Fast forward about four years and I was, indeed, still single.
I had however, gained a handful of gay best mates (all guys) but was always presumed as just the ‘straight friend’ to the ‘gay best friend’. I did prove to be quite the Wing Man though😉
With the only relationship in my life being the two year one I had with my Gay Beard,* the worry definitely started to kick in!
*For anyone unaware of what a beard is, here’s Urban Dictionary’s definition:
“The boyfriend or girlfriend of a closeted homosexual, used to conceal their sexuality.”
What a title to have aye!
I decided to risk getting repetitive strain disorder in my thumb and downloaded the most talked about online dating app around, Tinder.
After wading through the carousels of photos – where half the time you’re trying to guess who the person actually is because they’ve uploaded group pics – you have to make the decision to swipe left (being a no) or right (being a yes), then wait to see if it’s a match!
But let me tell you now, the app is full of questionable characters. If it is a match, prepare yourself for some of the messages you might get… Head over to the Instagram page @tindernightmares to see some truly awful opening lines!
I also came across these common profiles:
- The Couple looking for a Throuple – Absolutely not
- The Experimenter (wants to see if the grass is greener) – Yeah, I’m gonna pass
- The ‘I’m in a open relationship’ girl – It’s a hard no
- The Age Liar who turns out to be 20 – Abort mission, I repeat… ABORT MISSION
One thing I didn’t think about when signing up to online dating was making friends through the app, but two of my dates did end up that way. Bumble does have this as an option alongside the dating side of it called Bumble BFF – great for anyone who’s moving to a new city or just wants to broaden their circle.
Once in a full moon, however, you do come across someone who seems relatively normal. Nice photos, good chat, doesn’t make you feel on edge every time a notification lights up your phone. This is usually when the organising of a date starts – and for me, raises the questions of what if this person is A) really a man or B) a woman using old photos who’s actually old enough to be my mum.

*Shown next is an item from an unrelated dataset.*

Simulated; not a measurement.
{"formula": "ThTe3", "space_group": "P2_1/m", "property": "lattice thermal conductivity", "of": {"temperature_K": 300}, "method": {"name": "the phonons' Boltzmann equation with three-phonon, four-phonon and isotope scattering, and wave-like tunnelling between branches, on forces from r²SCAN+rVV10", "program": "The DFT code, phono3py 4.13 and FourPhonon 1.3, with our own scripts for the force constants", "known_error": "In our test of r²SCAN+rVV10 near 300 K on 14 crystals of layers or chains, and none of molecules, it was typically a factor of 1.4 from the measured value, and mostly too high."}, "notes": ["The conductivity is a mean over directions, for the perfect lattice as it is at 0 K, whether or not that survives to this temperature.", "The force constants were fitted to the forces in 178 randomly displaced supercells, with Born charges found by perturbation theory with r²SCAN.", "Across weak bonds the value is the least sure: in three layered crystals, other random supercells moved it by 11 to 24%, and the ratio of the best direction to the worst by up to 37%.", "The strongest bonds set the cubic forces' share, which says little of a loosely held atom.", "The carriers' medians are weighted by the heat that each mode carries, and that of the free path needn't be the product of the other two. These medians follow whichever modes still carry the heat, so more scattering can raise them.", "The carriers' speed along a direction is only its part that way, and the figures that name no direction are of the mean.", "Branches are counted from the lowest at each wavevector.", "The phonons' mesh has 1,309 wavevectors, and a listed mode's share of the heat is that of all its equivalent wavevectors together. The modes nearest Γ also stand for the longer waves that the mesh misses, so their shares, and those of the lowest frequencies, depend on the mesh. The four-phonon rates are sampled at random, so the lifetime and share of a mode that is scattered mostly that way can be far off.", "Tunnelling between branches is in the conductivity, and is left out of the shares of the heat and of the medians.", "An element's sites are numbered in the order in which the structure lists them.", "Wavevectors q are in the reciprocal axes of the conventional cell.", "The vibrations are calculated without spin–orbit coupling, which can shift them with such heavy atoms.", "The remaining notes are on the crystal's structure and ground state.", "Without spin–orbit coupling, a narrow gap in r²SCAN+rVV10 of a compound of Sb, Te, Hg or Tl can be too wide as well as too narrow.", "With spin–orbit coupling a gap in r²SCAN+rVV10 is usually too narrow, so it needn't be nearer the real one than the gap without."], "values": {"conductivity_W_per_m_K": 1.9, "conductivity_by_axis_W_per_m_K": {"a": 2.2, "b": 2.9, "c": 0.55}, "principal_conductivities_W_per_m_K": [0.52, 2.2, 2.9], "isotopically_pure_conductivity_W_per_m_K": 1.9, "conductivity_in_100_nm_grains_W_per_m_K": 1.3, "conductivity_by_axis_within_one_100_nm_grain_W_per_m_K": {"a": 1.7, "b": 1.9, "c": 0.31}, "frequency_below_which_heat_is_carried_in_100_nm_grains_cm-1": {"50%": 35, "90%": 90}, "percent_of_heat_by_the_lowest_three_branches_in_100_nm_grains": 62, "lattice_thermal_diffusivity_mm2_per_s": 1.7, "isochoric_heat_capacity_MJ_per_m3_K": 1.13, "heat_carriers": {"median_free_path_nm": 29, "median_speed_km_per_s": 1.3, "median_lifetime_ps": 20, "percent_of_heat_capacity_that_carries_half_the_heat": 2.0}, "heat_carriers_along_the_best_direction": {"median_speed_km_per_s": 1.2, "median_lifetime_ps": 21, "percent_of_heat_capacity_that_carries_half_the_heat": 1.2}, "heat_carriers_along_the_worst_direction": {"median_speed_km_per_s": 0.92, "median_lifetime_ps": 59, "percent_of_heat_capacity_that_carries_half_the_heat": 0.12}, "frequency_below_which_heat_is_carried_cm-1": {"50%": 28, "90%": 66}, "percent_of_heat_by_frequency_cm-1": {"0 to 20": 36, "20 to 40": 35, "40 to 60": 17, "60 to 80": 4, "80 to 100": 2, "100 to 120": 2, "over 120": 4}, "percent_of_heat_by_branch": {"1": 22, "2": 25, "3": 26, "4": 5, "5": 4, "6": 3, "7 to 24": 16}, "modes_that_carry_the_most_heat": [{"branch": 3, "at": "q = (0, 1/17, 0)", "equivalent_wavevectors": 2, "frequency_cm-1": 14, "speed_km_per_s": 3.0, "lifetime_ps": 220, "percent_of_heat": 4.3}, {"branch": 3, "at": "q = (1/11, 1/17, 0)", "equivalent_wavevectors": 4, "frequency_cm-1": 18, "speed_km_per_s": 2.6, "lifetime_ps": 63, "percent_of_heat": 1.7}, {"branch": 3, "at": "q = (0, 1/17, 1/7)", "equivalent_wavevectors": 4, "frequency_cm-1": 16, "speed_km_per_s": 2.6, "lifetime_ps": 60, "percent_of_heat": 1.6}, {"branch": 2, "at": "q = (1/11, 0, 0)", "equivalent_wavevectors": 2, "frequency_cm-1": 7, "speed_km_per_s": 1.3, "lifetime_ps": 340, "percent_of_heat": 1.5}, {"branch": 1, "at": "q = (0, 1/17, 1/7)", "equivalent_wavevectors": 4, "frequency_cm-1": 8, "speed_km_per_s": 1.2, "lifetime_ps": 210, "percent_of_heat": 1.2}, {"branch": 3, "at": "q = (1/11, 1/17, −1/7)", "equivalent_wavevectors": 4, "frequency_cm-1": 19, "speed_km_per_s": 2.4, "lifetime_ps": 57, "percent_of_heat": 1.2}, {"branch": 2, "at": "q = (0, 1/17, 1/7)", "equivalent_wavevectors": 4, "frequency_cm-1": 9, "speed_km_per_s": 1.4, "lifetime_ps": 140, "percent_of_heat": 1.0}, {"branch": 1, "at": "q = (0, 1/17, 0)", "equivalent_wavevectors": 2, "frequency_cm-1": 6, "speed_km_per_s": 1.4, "lifetime_ps": 220, "percent_of_heat": 0.9}], "heat_capacity_weighted_anharmonic_linewidth_percent_of_frequency": 1.7, "cubic_forces_at_classical_thermal_displacements_percent_of_harmonic": 20, "four_phonon_percent_of_heat_carrying_phonons_scattering": 17, "tunnelling_percent_of_conductivity": 2}, "structure": {"cell": {"a": 6.216, "b": 4.414, "c": 10.506, "beta": 97.71}, "sites": [["Th", "2e", 0.2148, 0.25, 0.341], ["Te", "2e", 0.0549, 0.25, 0.8314], ["Te", "2e", 0.6137, 0.25, 0.8437], ["Te", "2e", 0.7351, 0.25, 0.4367]], "relaxed_in": "r²SCAN+rVV10", "starting_structure": "a calculated one from the Materials Project"}, "ground_state": {"method": "r²SCAN+rVV10", "program": "dft", "energy_above_hull_meV_per_atom": 0, "magnetic_order": "none"}, "notes_on_the_results": {"notes": ["The direction of the lowest principal value lies 1° from the normal to a and b.", "The conductivity would be 28% higher without four-phonon scattering, and 3% lower in the relaxation-time approximation.", "Our own correction for the longest sound waves, which phono3py's mesh samples poorly, gives 9% of the conductivity.", "The grains' walls are taken to scatter every phonon. The conductivity in grains includes 0.05 W/(m K) of tunnelling, which was calculated again with the walls' scattering added to the modes' widths. The values by axis within one grain include tunnelling.", "By the fitted force constants, the lowest optical mode at Γ is 31 cm⁻¹, with 95% of its kinetic energy on Te (51% on Te2 and 42% on Te1); and the lowest mode of the waves that double the cell, at q = (0, 0, 1/2), is 12 cm⁻¹, moving the atoms mostly along a, with 60% of its kinetic energy on Te (22% on Te3 and 19% on Te1) and 40% on Th. Under 40 cm⁻¹ the fit can be off by tens of cm⁻¹, and can hide a weak instability. A mode can be low because its atoms are heavy, so these shares needn't show which atom is held most loosely.", "A separate calculation of its harmonic spectrum, by frozen waves, found no imaginary mode at its own wavevectors."]}, "run_times": {"this_property": ["Drawing of randomly displaced supercells: 1 s on 4 vCPUs (Intel Xeon).", "r²SCAN+rVV10 single point, 182 runs: from 10 s (24 atoms, 12 k-points) to 48 s (40 atoms, 24 k-points) on 16 vCPUs, summing to 75 min.", "r²SCAN DFPT permittivity and Born charges with their ground state (8 atoms, 144 k-points, 540-point k-mesh for the density and further k-points of its own for the field's response): 3.0 min on 16 vCPUs (AMD EPYC).", "phono3py and FourPhonon, phonon Boltzmann transport with three-phonon scattering and randomly sampled four-phonon processes, after a fit of force constants to given forces (8 atoms, 1,309 three-phonon q-points): 4.2 min on 16 vCPUs (AMD EPYC).", "Together these used 22 vCPU-hours."]}}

The doubt was overwhelming yet there I was sitting in Nightjar downing a rum and coke for some Dutch courage. Luckily, she was who she said she was and five hours into our date we were still going strong with the cocktails.
The only questionable thing to come out of the date? Well… her last name was Pringle… like the crisp! Could I really have that last name if this actually went somewhere?! But let’s not be picky now😏
My Hero Moment in tech is without a doubt discovering the online dating app Tinder. Not only has it brought new friends, countless funny stories and memories, it’s the piece of tech that has had the biggest impact on my life.
Thanks to Tinder I’ve now been in a relationship for two and a half years, which in lesbian time is actually around seven years. Lesbian time you ask? Here’s how it works apparently ….
1 min = 3 hours
1 week = a month
1 month = 3 months at least
Apparently our relationships move at a rapid pace and time passes a lot faster for us according to the Urban Dictionary!
But after all of that, it turns out I didn’t need to look far at all because she’s actually from Bas Vegas in Essex!